I've seen a lot of posts calling for Jaylen Brown to be traded. I'm sorry to disappoint everyone but there is 0% chance that is happening. The reason is a bit nerdy, but here it is:
Contract reasons. Jaylen Brown makes roughly 30 million a year, extensions for NBA veterans are limited by the CBA. In Browns case he'll be limited to 140% of his salary. Now, that SHOULD be just enough to get him to his 30% max contract. The issue is that any extension needs to carry over incentives, and Browns contract is full of incentives for games played, all star, team succes, ect. That means any extension he signs will not really be a max, it will have a bunch of non-guaranteed incentives. If Brown waits until 2024 he can instead sign a fully guaranteed max. He's not signing any extension.
But even besides that, Brown would have zero reason to sign an extension with any team he's traded to even if he COULD get a full max extension. If he's traded he is no longer eligible for the Super Max contract. The difference between what a team he's traded to can offer him over four years, vs what any other team can offer him over four years, is relatively minor. The team with his bird rights can offer him 4/192, any other team can offer him 4/184. The team he's traded to can offer him an extra year, but the money over the first 4 years is only 8 million different. There's very little reason to attach himself to whatever team would acquire him when he could wait a year and pick his own team.
So, Jaylen is basically not going to extend to any he's traded too, which craters his market. Nobody is giving up fair value for a guy that is a huge flight risk after one season.

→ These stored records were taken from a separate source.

Relaxed structures from a DFT study of thiophene adsorbed on amorphous Si3N4 with 4.3 NH2 and 4.3 NH per nm²

They can include metastable forms and reference structures, such as a clean host or a free molecule. Learned potentials proposed many of the starting structures, and made any amorphous part.

A slab (C4H32N46SSi31), relaxed in r2SCAN+rVV10 with the first 39 atoms held:
114
Lattice="10.7284 0 0 0.5929 10.8538 0 0 0 27.5" pbc="T T F"
H 2.188 4.547 6
H 5.754 2.33 6.18
H 10.494 4.26 6.169
H 3.997 7.335 6.398
H 6.981 8.052 6.418
H 3.483 2.948 6.589
H 6.258 10.457 6.727
H 5.228 4.858 6.786
Si 1.007 4.578 6.898
H 1.956 8.568 7.009
H 10.335 1.802 7.178
N 3.734 6.919 7.282
Si 5.192 1.868 7.478
N 3.711 2.662 7.536
N 8.811 6.255 7.483
H 2.967 10.382 7.474
N 5.474 0.144 7.553
H 8.732 0.884 7.606
H 11.187 8.916 7.608
N 0.959 6.191 7.706
Si 7.428 7.49 7.714
N 8.138 0.096 7.828
Si 4.791 5.75 7.882
Si 2.231 7.385 7.867
N 10.335 8.554 8.019
N 1.193 3.546 8.276
Si 10.277 6.88 8.401
N 3.258 10.443 8.433
Si 10.619 2.415 8.501
N 6.178 6.616 8.522
Si 6.696 0.455 8.708
N 6.376 2.136 8.84
Si 2.89 3.427 8.774
Si 9.291 9.658 8.783
Si 8.696 4.95 8.914
N 7.897 8.588 8.904
N 9.094 3.269 8.985
N 3.942 4.813 9.137
N 2.371 7.853 9.543
Si 2.262 0.795 9.616
N 0.541 1.136 9.558
Si 3.486 9.261 9.63
Si 7.497 3.029 9.838
N 9.795 5.969 9.783
N 7.276 4.741 9.894
N 3.077 2.262 9.999
N 4.98 8.626 9.998
Si 6.639 8.919 10.039
Si 6.426 6.201 10.216
N 7.104 10.532 10.343
N 9.649 10.517 10.315
Si 3.923 5.091 10.826
N 3.425 10.56 10.811
Si 10.529 0.267 10.898
Si 1.966 7.061 11.103
N 7.032 7.593 11.103
N 5.014 6.281 11.247
N 2.299 5.335 11.288
Si 10.025 5.748 11.438
N 7.792 2.462 11.459
Si 8.428 10.333 11.508
Si 3.651 2.448 11.627
N 4.637 3.788 11.602
Si 4.71 7.943 11.614
N 0.964 9.68 11.618
N 10.507 4.115 11.79
N 11.109 7.046 11.758
N 3.04 7.985 12.141
N 4.739 1.271 12.25
N 10.493 1.36 12.263
Si 9.44 2.763 12.269
Si 4.378 10.706 12.267
Si 1.424 4.236 12.37
Si 10.64 8.569 12.424
N 8.963 8.86 12.374
Si 6.457 1.769 12.542
H 5.113 4.008 12.473
N 8.724 6.027 12.513
N 2.216 2.7 12.583
Si 7.915 7.515 12.553
N 5.261 9.279 12.586
Si 2.149 9.355 12.836
N 7.387 0.383 12.89
H 8.539 5.319 13.212
Si 1.275 1.382 13.259
N 2.944 10.818 13.325
H 5.767 9.116 13.451
H 7.906 10.69 13.736
N 6.227 2.878 13.83
N 9.084 3.196 13.921
N 0.875 8.782 13.875
N 1.287 4.834 14.003
N 7.03 7.637 14.034
H 0.932 5.781 14.075
H 7.038 3.342 14.219
H 9.851 3.744 14.302
H 6.445 6.856 14.301
H 8.931 2.402 14.534
H 5.48 2.71 14.486
H 2.138 4.768 14.547
H 1.001 8.074 14.584
H 7.563 7.945 14.839
N 0.83 1.597 14.905
H 0.622 2.533 15.224
H 10.041 10.741 15.192
H 1.475 1.152 15.543
C 9.299 10.289 15.838
H 7.099 0.877 15.936
C 8.082 10.769 16.246
S 9.603 8.746 16.508
C 7.391 9.87 17.1
C 8.102 8.725 17.335
H 6.412 10.06 17.518
H 7.826 7.879 17.945

A slab (C4H32N46SSi31), relaxed in r2SCAN+rVV10 with the first 39 atoms held:
114
Lattice="10.7284 0 0 0.5929 10.8538 0 0 0 27.5" pbc="T T F"
H 2.188 4.547 6
H 5.754 2.33 6.18
H 10.494 4.26 6.169
H 3.997 7.335 6.398
H 6.981 8.052 6.418
H 3.483 2.948 6.589
H 6.258 10.457 6.727
H 5.228 4.858 6.786
Si 1.007 4.578 6.898
H 1.956 8.568 7.009
H 10.335 1.802 7.178
N 3.734 6.919 7.282
Si 5.192 1.868 7.478
N 3.711 2.662 7.536
N 8.811 6.255 7.483
H 2.967 10.382 7.474
N 5.474 0.144 7.553
H 8.732 0.884 7.606
H 11.187 8.916 7.608
N 0.959 6.191 7.706
Si 7.428 7.49 7.714
N 8.138 0.096 7.828
Si 4.791 5.75 7.882
Si 2.231 7.385 7.867
N 10.335 8.554 8.019
N 1.193 3.546 8.276
Si 10.277 6.88 8.401
N 3.258 10.443 8.433
Si 10.619 2.415 8.501
N 6.178 6.616 8.522
Si 6.696 0.455 8.708
N 6.376 2.136 8.84
Si 2.89 3.427 8.774
Si 9.291 9.658 8.783
Si 8.696 4.95 8.914
N 7.897 8.588 8.904
N 9.094 3.269 8.985
N 3.942 4.813 9.137
N 2.371 7.853 9.543
Si 2.263 0.795 9.616
N 0.542 1.139 9.561
Si 3.486 9.26 9.629
Si 7.496 3.029 9.839
N 9.8 5.964 9.786
N 7.275 4.741 9.893
N 3.078 2.263 10
N 4.98 8.625 9.995
Si 6.638 8.918 10.039
Si 6.424 6.2 10.217
N 7.103 10.531 10.343
N 9.646 10.527 10.311
Si 3.918 5.096 10.822
N 3.428 10.559 10.808
Si 10.525 0.271 10.896
Si 1.966 7.066 11.099
N 7.026 7.594 11.108
N 5.011 6.281 11.248
N 2.294 5.342 11.272
Si 10.035 5.743 11.446
N 7.785 2.459 11.459
Si 8.428 10.338 11.506
Si 3.654 2.447 11.625
N 4.635 3.792 11.601
Si 4.71 7.944 11.613
N 0.966 9.684 11.605
N 10.524 4.109 11.809
N 0.385 7.049 11.762
N 3.037 7.995 12.133
N 4.742 1.268 12.24
N 10.48 1.357 12.27
Si 9.43 2.775 12.273
Si 4.381 10.704 12.262
Si 1.454 4.254 12.386
Si 10.643 8.575 12.418
N 8.97 8.862 12.357
Si 6.45 1.77 12.547
H 5.078 4.041 12.477
N 8.73 6.027 12.514
Si 7.925 7.515 12.548
N 2.226 2.697 12.588
N 5.258 9.277 12.59
Si 2.148 9.37 12.828
N 7.384 0.383 12.894
Si 1.267 1.396 13.229
H 8.58 5.322 13.228
N 2.946 10.832 13.317
H 5.806 9.126 13.431
H 7.863 10.672 13.723
N 6.206 2.814 13.878
N 9.005 3.226 13.897
N 0.868 8.812 13.871
N 1.538 4.952 13.964
N 7.073 7.693 14.04
H 6.849 3.542 14.147
H 1.023 5.809 14.116
H 5.313 2.856 14.339
H 6.373 7.013 14.311
H 8.514 2.511 14.422
H 9.848 3.451 14.416
H 3.249 6.752 14.374
H 0.984 8.144 14.619
H 1.379 4.305 14.726
N 0.779 1.812 14.838
H 7.656 7.894 14.842
H 10.7 1.288 15.156
C 3.869 6.916 15.242
H 1.52 1.671 15.514
H 3.876 9.057 15.523
C 4.216 8.086 15.861
S 4.596 5.569 16.009
C 5.084 7.882 16.965
C 5.386 6.561 17.161
H 5.472 8.677 17.587
H 6.013 6.123 17.921

A slab (C4H32N46SSi31), relaxed in r2SCAN+rVV10 with the first 39 atoms held:
114
Lattice="10.7284 0 0 0.5929 10.8538 0 0 0 27.5" pbc="T T F"
H 2.188 4.547 6
H 5.754 2.33 6.18
H 10.494 4.26 6.169
H 3.997 7.335 6.398
H 6.981 8.052 6.418
H 3.483 2.948 6.589
H 6.258 10.457 6.727
H 5.228 4.858 6.786
Si 1.007 4.578 6.898
H 1.956 8.568 7.009
H 10.335 1.802 7.178
N 3.734 6.919 7.282
Si 5.192 1.868 7.478
N 3.711 2.662 7.536
N 8.811 6.255 7.483
H 2.967 10.382 7.474
N 5.474 0.144 7.553
H 8.732 0.884 7.606
H 11.187 8.916 7.608
N 0.959 6.191 7.706
Si 7.428 7.49 7.714
N 8.138 0.096 7.828
Si 4.791 5.75 7.882
Si 2.231 7.385 7.867
N 10.335 8.554 8.019
N 1.193 3.546 8.276
Si 10.277 6.88 8.401
N 3.258 10.443 8.433
Si 10.619 2.415 8.501
N 6.178 6.616 8.522
Si 6.696 0.455 8.708
N 6.376 2.136 8.84
Si 2.89 3.427 8.774
Si 9.291 9.658 8.783
Si 8.696 4.95 8.914
N 7.897 8.588 8.904
N 9.094 3.269 8.985
N 3.942 4.813 9.137
N 2.371 7.853 9.543
Si 2.264 0.796 9.617
N 0.543 1.137 9.557
Si 3.487 9.26 9.628
Si 7.497 3.028 9.837
N 9.793 5.972 9.785
N 7.274 4.74 9.893
N 3.069 2.267 10.008
N 4.982 8.622 9.99
Si 6.638 8.92 10.037
Si 6.424 6.199 10.218
N 7.103 10.532 10.344
N 9.648 10.531 10.308
Si 3.918 5.089 10.824
N 3.435 10.558 10.805
Si 10.528 0.271 10.893
Si 1.97 7.06 11.101
N 7.019 7.598 11.112
N 5.012 6.277 11.249
N 2.297 5.337 11.281
Si 10.033 5.744 11.441
N 7.789 2.454 11.456
Si 8.432 10.343 11.503
Si 3.645 2.449 11.638
N 4.629 3.789 11.606
Si 4.716 7.944 11.608
N 0.972 9.681 11.598
N 10.52 4.107 11.779
N 0.388 7.046 11.759
N 3.044 7.99 12.136
N 4.743 1.27 12.249
N 10.482 1.355 12.266
Si 9.439 2.777 12.271
N 8.975 8.865 12.344
Si 4.384 10.704 12.263
Si 1.431 4.252 12.396
Si 10.647 8.574 12.409
Si 6.456 1.773 12.537
H 5.124 3.993 12.47
N 8.72 6.024 12.504
Si 7.932 7.519 12.543
N 2.22 2.702 12.616
N 5.255 9.272 12.597
Si 2.151 9.367 12.825
N 7.385 0.383 12.898
Si 1.262 1.387 13.245
H 8.601 5.341 13.245
N 2.951 10.826 13.311
H 5.857 9.139 13.403
H 7.85 10.66 13.717
N 6.212 2.894 13.812
N 9.051 3.24 13.901
H 4.37 5.873 13.9
N 0.867 8.81 13.865
N 1.321 4.927 13.98
H 1.291 5.935 14.042
N 7.109 7.725 14.054
H 6.992 3.425 14.174
H 9.893 3.599 14.35
H 6.435 7.034 14.363
H 8.711 2.478 14.476
H 5.5 2.693 14.497
H 0.974 8.134 14.607
H 1.955 4.559 14.673
H 7.737 7.924 14.823
N 0.749 1.729 14.853
C 4.262 6.079 14.956
H 3.773 8.18 15.015
H 10.692 1.162 15.148
H 1.486 1.618 15.539
C 3.923 7.259 15.562
S 4.45 4.825 16.107
C 3.81 7.136 16.971
C 4.064 5.866 17.41
H 3.549 7.952 17.63
H 4.054 5.49 18.421

A slab (C4H32N46SSi31), relaxed in r2SCAN+rVV10 with the first 39 atoms held:
114
Lattice="10.7284 0 0 0.5929 10.8538 0 0 0 27.5" pbc="T T F"
H 2.188 4.547 6
H 5.754 2.33 6.18
H 10.494 4.26 6.169
H 3.997 7.335 6.398
H 6.981 8.052 6.418
H 3.483 2.948 6.589
H 6.258 10.457 6.727
H 5.228 4.858 6.786
Si 1.007 4.578 6.898
H 1.956 8.568 7.009
H 10.335 1.802 7.178
N 3.734 6.919 7.282
Si 5.192 1.868 7.478
N 3.711 2.662 7.536
N 8.811 6.255 7.483
H 2.967 10.382 7.474
N 5.474 0.144 7.553
H 8.732 0.884 7.606
H 11.187 8.916 7.608
N 0.959 6.191 7.706
Si 7.428 7.49 7.714
N 8.138 0.096 7.828
Si 4.791 5.75 7.882
Si 2.231 7.385 7.867
N 10.335 8.554 8.019
N 1.193 3.546 8.276
Si 10.277 6.88 8.401
N 3.258 10.443 8.433
Si 10.619 2.415 8.501
N 6.178 6.616 8.522
Si 6.696 0.455 8.708
N 6.376 2.136 8.84
Si 2.89 3.427 8.774
Si 9.291 9.658 8.783
Si 8.696 4.95 8.914
N 7.897 8.588 8.904
N 9.094 3.269 8.985
N 3.942 4.813 9.137
N 2.371 7.853 9.543
Si 2.26 0.794 9.616
N 0.538 1.138 9.563
Si 3.486 9.261 9.629
Si 7.497 3.03 9.837
N 9.803 5.96 9.787
N 7.274 4.74 9.891
N 3.077 2.26 9.996
N 4.979 8.626 10.001
Si 6.639 8.915 10.04
Si 6.425 6.2 10.217
N 7.099 10.53 10.342
N 9.642 10.521 10.316
Si 3.917 5.099 10.823
N 3.423 10.558 10.808
Si 10.522 0.27 10.897
Si 1.963 7.068 11.1
N 7.04 7.588 11.098
N 5.012 6.285 11.247
N 2.29 5.346 11.266
N 7.79 2.461 11.459
Si 10.036 5.742 11.45
Si 8.42 10.34 11.508
Si 3.651 2.449 11.62
N 4.629 3.793 11.596
Si 4.701 7.945 11.617
N 0.96 9.684 11.611
N 10.529 4.113 11.834
N 11.108 7.055 11.759
N 3.032 7.993 12.141
N 4.739 1.27 12.239
N 10.477 1.354 12.273
Si 9.433 2.775 12.277
Si 4.378 10.707 12.262
Si 1.468 4.262 12.396
Si 10.632 8.575 12.416
N 8.955 8.866 12.377
Si 6.447 1.779 12.538
H 5.079 4.021 12.477
N 8.724 6.023 12.512
N 2.221 2.693 12.579
Si 7.914 7.509 12.55
N 5.263 9.28 12.586
Si 2.145 9.368 12.831
N 7.381 0.393 12.897
Si 1.268 1.398 13.226
H 8.592 5.331 13.242
N 2.942 10.831 13.316
H 5.745 9.11 13.463
H 7.777 10.649 13.689
N 6.188 2.876 13.824
N 9.007 3.195 13.913
N 0.86 8.811 13.874
N 1.612 4.974 13.957
N 7.024 7.63 14.031
H 1.28 5.921 14.074
H 6.919 3.466 14.189
H 6.411 6.863 14.275
H 8.564 2.437 14.423
H 5.386 2.771 14.423
H 9.851 3.434 14.425
H 0.984 8.118 14.598
H 1.367 4.393 14.747
N 0.792 1.829 14.837
H 7.572 7.892 14.843
H 10.719 1.315 15.183
H 9.911 9.981 15.206
H 1.545 1.699 15.502
C 9.178 9.726 15.961
S 7.871 10.768 16.331
H 9.833 7.774 16.614
C 9.107 8.573 16.696
C 7.217 9.669 17.468
C 7.982 8.539 17.56
H 6.311 9.912 17.999
H 7.745 7.712 18.216

A slab (C4H32N46SSi31), relaxed in r2SCAN+rVV10 with the first 39 atoms held:
114
Lattice="10.7284 0 0 0.5929 10.8538 0 0 0 27.5" pbc="T T F"
H 2.188 4.547 6
H 5.754 2.33 6.18
H 10.494 4.26 6.169
H 3.997 7.335 6.398
H 6.981 8.052 6.418
H 3.483 2.948 6.589
H 6.258 10.457 6.727
H 5.228 4.858 6.786
Si 1.007 4.578 6.898
H 1.956 8.568 7.009
H 10.335 1.802 7.178
N 3.734 6.919 7.282
Si 5.192 1.868 7.478
N 3.711 2.662 7.536
N 8.811 6.255 7.483
H 2.967 10.382 7.474
N 5.474 0.144 7.553
H 8.732 0.884 7.606
H 11.187 8.916 7.608
N 0.959 6.191 7.706
Si 7.428 7.49 7.714
N 8.138 0.096 7.828
Si 4.791 5.75 7.882
Si 2.231 7.385 7.867
N 10.335 8.554 8.019
N 1.193 3.546 8.276
Si 10.277 6.88 8.401
N 3.258 10.443 8.433
Si 10.619 2.415 8.501
N 6.178 6.616 8.522
Si 6.696 0.455 8.708
N 6.376 2.136 8.84
Si 2.89 3.427 8.774
Si 9.291 9.658 8.783
Si 8.696 4.95 8.914
N 7.897 8.588 8.904
N 9.094 3.269 8.985
N 3.942 4.813 9.137
N 2.371 7.853 9.543
Si 2.262 0.795 9.616
N 0.541 1.139 9.562
Si 3.486 9.26 9.63
Si 7.496 3.029 9.837
N 9.802 5.962 9.787
N 7.274 4.741 9.892
N 3.075 2.263 10
N 4.98 8.625 10.001
Si 6.639 8.916 10.041
Si 6.425 6.201 10.217
N 7.102 10.531 10.343
N 9.647 10.524 10.313
Si 3.918 5.099 10.821
N 3.427 10.56 10.807
Si 10.526 0.268 10.897
Si 1.962 7.069 11.101
N 7.037 7.59 11.101
N 5.012 6.283 11.249
N 2.292 5.345 11.267
Si 10.034 5.744 11.448
N 7.785 2.459 11.457
Si 8.427 10.338 11.507
Si 3.653 2.448 11.624
N 4.632 3.794 11.597
Si 4.702 7.944 11.618
N 0.967 9.683 11.611
N 10.525 4.111 11.822
N 11.109 7.053 11.761
N 3.033 7.993 12.139
N 4.74 1.268 12.24
N 10.481 1.358 12.269
Si 9.431 2.774 12.273
Si 4.377 10.704 12.263
Si 1.459 4.261 12.387
Si 10.638 8.577 12.42
N 8.964 8.865 12.363
Si 6.449 1.769 12.539
H 5.101 4.031 12.463
N 8.722 6.023 12.511
Si 7.922 7.514 12.547
N 2.226 2.701 12.589
N 5.26 9.277 12.589
Si 2.145 9.366 12.841
N 7.386 0.387 12.896
Si 1.268 1.399 13.226
H 8.593 5.331 13.242
N 2.943 10.833 13.317
H 5.765 9.109 13.454
H 7.844 10.665 13.715
N 6.199 2.837 13.85
N 8.999 3.209 13.903
N 0.857 8.814 13.876
N 1.576 4.985 13.951
N 7.061 7.675 14.038
H 1.175 5.908 14.055
H 6.875 3.52 14.151
H 6.436 6.928 14.321
H 8.527 2.468 14.41
H 5.343 2.808 14.379
H 9.846 3.421 14.423
H 4.055 4.984 14.628
H 0.968 8.147 14.626
H 1.323 4.394 14.732
N 0.777 1.829 14.832
H 7.638 7.919 14.832
H 10.723 1.278 15.166
C 4.495 5.636 15.368
H 1.529 1.728 15.504
S 3.77 7.162 15.63
H 6.161 4.544 16.217
C 5.562 5.445 16.207
C 4.887 7.562 16.86
C 5.789 6.552 17.064
H 4.83 8.517 17.357
H 6.582 6.6 17.798

A slab (C4H32N46SSi31), relaxed in r2SCAN+rVV10 with the first 39 atoms held:
114
Lattice="10.7284 0 0 0.5929 10.8538 0 0 0 27.5" pbc="T T F"
H 2.188 4.547 6
H 5.754 2.33 6.18
H 10.494 4.26 6.169
H 3.997 7.335 6.398
H 6.981 8.052 6.418
H 3.483 2.948 6.589
H 6.258 10.457 6.727
H 5.228 4.858 6.786
Si 1.007 4.578 6.898
H 1.956 8.568 7.009
H 10.335 1.802 7.178
N 3.734 6.919 7.282
Si 5.192 1.868 7.478
N 3.711 2.662 7.536
N 8.811 6.255 7.483
H 2.967 10.382 7.474
N 5.474 0.144 7.553
H 8.732 0.884 7.606
H 11.187 8.916 7.608
N 0.959 6.191 7.706
Si 7.428 7.49 7.714
N 8.138 0.096 7.828
Si 4.791 5.75 7.882
Si 2.231 7.385 7.867
N 10.335 8.554 8.019
N 1.193 3.546 8.276
Si 10.277 6.88 8.401
N 3.258 10.443 8.433
Si 10.619 2.415 8.501
N 6.178 6.616 8.522
Si 6.696 0.455 8.708
N 6.376 2.136 8.84
Si 2.89 3.427 8.774
Si 9.291 9.658 8.783
Si 8.696 4.95 8.914
N 7.897 8.588 8.904
N 9.094 3.269 8.985
N 3.942 4.813 9.137
N 2.371 7.853 9.543
Si 2.26 0.795 9.616
N 0.537 1.136 9.56
Si 3.484 9.261 9.628
Si 7.497 3.029 9.837
N 9.803 5.96 9.788
N 7.275 4.741 9.893
N 3.075 2.26 9.996
N 4.978 8.625 9.995
Si 6.637 8.918 10.036
Si 6.421 6.198 10.215
N 7.1 10.53 10.344
N 9.643 10.518 10.316
Si 3.917 5.096 10.824
N 3.423 10.557 10.809
Si 10.523 0.267 10.897
Si 1.964 7.068 11.1
N 7.03 7.592 11.099
N 5.01 6.283 11.247
N 2.29 5.346 11.265
N 7.791 2.459 11.455
Si 10.044 5.741 11.45
Si 8.422 10.339 11.512
Si 3.653 2.448 11.621
N 4.629 3.792 11.596
Si 4.701 7.943 11.611
N 0.962 9.682 11.61
N 10.531 4.11 11.829
N 11.111 7.056 11.759
N 3.034 7.996 12.138
N 4.743 1.267 12.234
N 10.48 1.352 12.269
Si 9.436 2.771 12.273
Si 4.38 10.707 12.26
Si 1.47 4.261 12.397
Si 10.635 8.575 12.422
N 8.956 8.86 12.375
Si 6.449 1.779 12.539
H 5.079 4.007 12.483
N 8.742 6.029 12.523
Si 7.918 7.504 12.536
N 2.223 2.693 12.581
N 5.252 9.273 12.594
Si 2.144 9.367 12.834
N 7.38 0.39 12.897
Si 1.269 1.399 13.226
H 8.553 5.305 13.207
N 2.944 10.83 13.319
H 5.854 9.154 13.4
H 7.842 10.685 13.728
N 6.185 2.901 13.802
N 9.008 3.193 13.909
N 0.86 8.814 13.876
N 1.611 4.978 13.955
N 7.011 7.614 14.024
H 1.271 5.922 14.069
H 6.264 6.936 14.13
H 6.949 3.443 14.178
H 8.58 2.424 14.415
H 9.858 3.425 14.414
H 5.453 2.707 14.468
H 0.97 8.14 14.62
H 1.374 4.401 14.75
N 0.777 1.835 14.829
H 7.605 7.542 14.842
H 10.755 1.256 15.186
H 4.772 10.048 15.237
H 1.542 1.795 15.492
C 5.384 10.724 15.813
H 7.312 9.766 15.911
C 6.697 10.615 16.18
S 4.108 1.323 16.402
C 6.556 0.868 16.943
C 5.574 1.798 17.149
H 7.562 0.97 17.326
H 5.631 2.728 17.691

This is why Brown needed to make All-NBA. Because otherwise the c's would have no way to extend him. Making all-nba allows them to offer him between 30% and 35% of the cap, without having to follow normal extension rules. None of those pesky non guarantees, and a lot more money. There's essentially no reason for Brown not to sign the supermax, he isn't getting more money waiting and would in fact be leaving about 40 million on the table (224 through first 4 years, 184 signing with another team) if he decided he wanted to leave. But again, to be clear, this only applies to the Celtics. If he's trade, no supermax. No other team can offer it.
What's going to happen is this: The c's will offer him the super max. He will sign it. When he does he can't be traded for a year. The c's will make some changes around Tatum/Brown next year and see how it goes. If things look terrible next year they can then trade Brown and get back closer to fair value for a guy under contract, if that's the direction they decide to go.
Keep in mind: All of this is completely separate from whether you even think, from a basketball standpoint, they should trade him. I'm not convinced of that. One rough shooting series from Tatum last year didn't move me, one rough shooting series form Brown this year doesn't either. But regardless of your basketball opinion, from a purely value standpoint they really can't.